Katharine Ross headlines in William Goldman’s adaptation of Ira Levin’s novel, which is the next stop on the Sci-Fi Chronicles book.
Ross is Joanna Eberhart, a smart, beautiful woman, who is much put-upon by her husband, Walter (Peter Masterson), who wants his wife to be more ‘ahem’ traditional. Packing up the family, they leave the progressive, and liberal city of New York to move to the tiny town of Stepford.
But there is something sinister going on here behind the picket fences, pretty houses, and smiling faces. All the wives are ‘perfect’ in that they fit the repressed, 50s version of the good little woman, supportive of her husband in every way, happy to work in the kitchen, cleans the home, and is there for her husband’s every beck and call.
And they all have a secret, and Walter wants to get Joanna in on it. After he joins the local men’s association, he is made privy to the secrets of the town, and can’t wait to have Joanna signed up for it.
Joanna begins to investigate, alongside her new friend Bobbie (Paula Prentiss), herself a new resident, after an incident at a party, and every woman she encounters proclaims she has no time to socialise, she has to bake, or clean, or look after the children.
When Bobbie seems to fall victim of whatever has caused the wives of Stepford to lose their individuality, their passions, their independent views and desires, Joanna’s life begins to spiral out of control.
The last half of the film is dark, thrilling, and by turns terrifying as Joanna discovers the truth, and realises she’s not insane, which means things are worse than she believed! The reveal, and her encounters as the film draws to its climax are frightening, especially when you try to figure out what was done with the original wives.
Themes of conformity, repression, control, are all at work here. Alternately filled with dark humour and horrific realisations, the film, and novel, established themselves as cult classics immediately, and the film still stands up today, due in no small part to Ross’ performance, passionate, intelligent and completely captivating on screen.
It’s very bothersome that the men of Stepford think so little of the women that they have chosen to spend their lives with, that they are more than happy to create replacements for them, ‘perfecting’ them to some perceived, repressed, 50s ere, Republican norm.
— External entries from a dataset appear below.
Computed values

1. BaMn4Cl12 (space group Im-3): r2SCAN+U+rVV10 bulk modulus 31 GPa
2. Laves phase KBi2: phonons alone in PBEsol, at 300 K mean free path of electrons at 300 K 5.5 nm
3. Ta3C2 (space group P-3m1): r²SCAN energy of formation -0.7 eV per atom
4. Hf3C2N (space group Immm): phonons alone in r2SCAN, at 300 K mean free path of electrons at 300 K in r2SCAN 12.7 nm
5. (101)-oriented ZnInAlSe4 surface (space group I-4): r2SCAN+rVV10 (remark: may be polar) surface energy 0.6 J/m²
6. BaCaSn2 (space group Cmcm): the bands' velocities (r2SCAN, with PBEsol's spin-orbit correction) plasma energy in r2SCAN 1.63 eV
7. Ti3NbMn3 (space group P-6m2): r²SCAN calculated band gap 0.0 eV
8. LaZnAl (space group C2/m): r²SCAN shear modulus 40 GPa, Young's modulus 97 GPa
9. Fe5Ga2Si (space group C2/m), (100) surface: r²SCAN work function 4.1 eV
10. K2HgSnSe4 (space group I-42m): r²SCAN lattice thermal conductivity in its best direction at 300 K by the Boltzmann equation in r2SCAN 1.15 W/(m K)
11. YRu3B2 (space group P6/mmm): GGA-PBEsol shear modulus 116 GPa, Young's modulus 300 GPa
12. TaNbCu2Al2 (space group Amm2), spin-orbit: if heavy: Eliashberg theory (on r2SCAN's linear response, with PBEsol's spin-orbit correction) superconducting temperature by isotropic Eliashberg theory in r2SCAN, with any correction for spin-orbit coupling 0.0 K, superconducting temperature by anisotropic Eliashberg theory in r2SCAN, with any correction for spin-orbit coupling 0.0 K, electron-phonon coupling λ in r2SCAN, with any correction for spin-orbit coupling 0.17, logarithmic mean energy of the phonons that couple in r2SCAN, with any correction for spin-orbit coupling 19.5 meV, Sommerfeld coefficient γ in r2SCAN, with any correction for spin-orbit coupling 5.37 mJ/(mol K²), product of λ and the phonons' mean square energy 87.7 meV²
13. (11-21)-oriented Li3Ni2Al3 surface (space group P-62m): r²SCAN surface energy 1.3 J/m²
14. (11-1)-oriented monoclinic BaBiO3 surface (space group C2/m): r2SCAN+rVV10 surface energy 0.7 J/m²
15. (100)-oriented SrRuSi2 surface (space group P2_1/m): r²SCAN surface energy 1.1 J/m²
16. Mn4RhS8 (space group C2/m): r²SCAN largest atomic moment 3.63 μB, magnetisation 0.00 T, size of the spin polarisation at Fermi level 0.00 %, lead of parallel spins over the best other order -50 meV per magnetic atom
17. LaPd6Cu6 (space group Immm): r²SCAN shear modulus 52 GPa, Young's modulus 139 GPa
18. delafossite CuRhO2 (space group R-3m): r²SCAN density 7.04 g/cm³, energy above competing phases -36 meV/atom, cohesive energy 4.56 eV/atom
19. (001)-oriented YSbS3 surface (space group P2_1/m): r2SCAN+D4 ionization potential 6.0 eV
20. wallisite (TlPbCuAs2S5), (112) facet: r2SCAN+rVV10 surface energy 0.4 J/m²
21. (010)-oriented YGe2 surface (space group Cmmm): r²SCAN surface energy 0.6 J/m²
22. Pb2TmSbO6 (space group C2/c): r2SCANh static permittivity 49
23. Y2TeSe2 (space group Immm): perturbation theory (r2SCAN) electronic permittivity, as AMSET was given it 6.7
24. PuNi3-type ThFe3: r²SCAN net moment 1.6 μB per atom [experiment: saturation moment per atom 1.03 μB (PuNi3 type, 0 K)]
25. Tl2Se (space group P-3m1): HSEsol density 8.62 g/cm³, energy above competing phases 9 meV/atom [experiment: Tl2Se (phase not stated): density 9.05 g/cm³ (298 K)]
26. MgCd7O8 (space group P3m1): r²SCAN energy of formation -1.4 eV per atom
27. half-Heusler MgNiSb, wavelength: 555, thickness: 200: GGA-PBEsol yellowness b* -28, chroma C* 31, share of sunlight that a flat surface absorbs 45 %, transmittance of daylight through a film 200 nm thick 3 %, width of the hyperbolic range of photon energy 0.00 eV, contrast of the reflectance between polarisations at 555 nm 0 points
28. HfZrPt6 (space group P6_3/mmc): r²SCAN root-mean-square Fermi velocity 5.54 10⁵ m/s, plasma frequency along a 1.83 eV, plasma frequency along b 1.83 eV, plasma frequency along c 2.61 eV
29. Hf2ZrO (space group Cc): isotropic Eliashberg theory in r2SCAN superconducting temperature by isotropic Eliashberg theory 0.0 K
30. MgZnGa2 (space group P4/mmm): r²SCAN energy of formation 0.0 eV per atom
31. NdPdCl (space group P-3m1), temperature: 300: r2SCAN+rVV10 lattice thermal conductivity along c at 300 K by the Boltzmann equation in r2SCAN 0.53 W/(m K)
32. Ni2Se3 (space group P-31c): r²SCAN largest atomic moment 0.68 μB, magnetisation 0.04 T, size of the spin polarisation at Fermi level 59 %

Not a single male character has a redeeming characteristic, including Walter as he seems to feel the same way.
Also making an appearance in the film is Tina Louise, perhaps best known as Ginger from Gilligan’s Island!
Even knowing the reveal before I watched it didn’t change the impact of the film, mainly because Ross is simply so believable in the role, and Joanna’s fear, her drive to be herself and not some carbon copy image of perfection makes the film pretty damned enjoyable, even so many years on.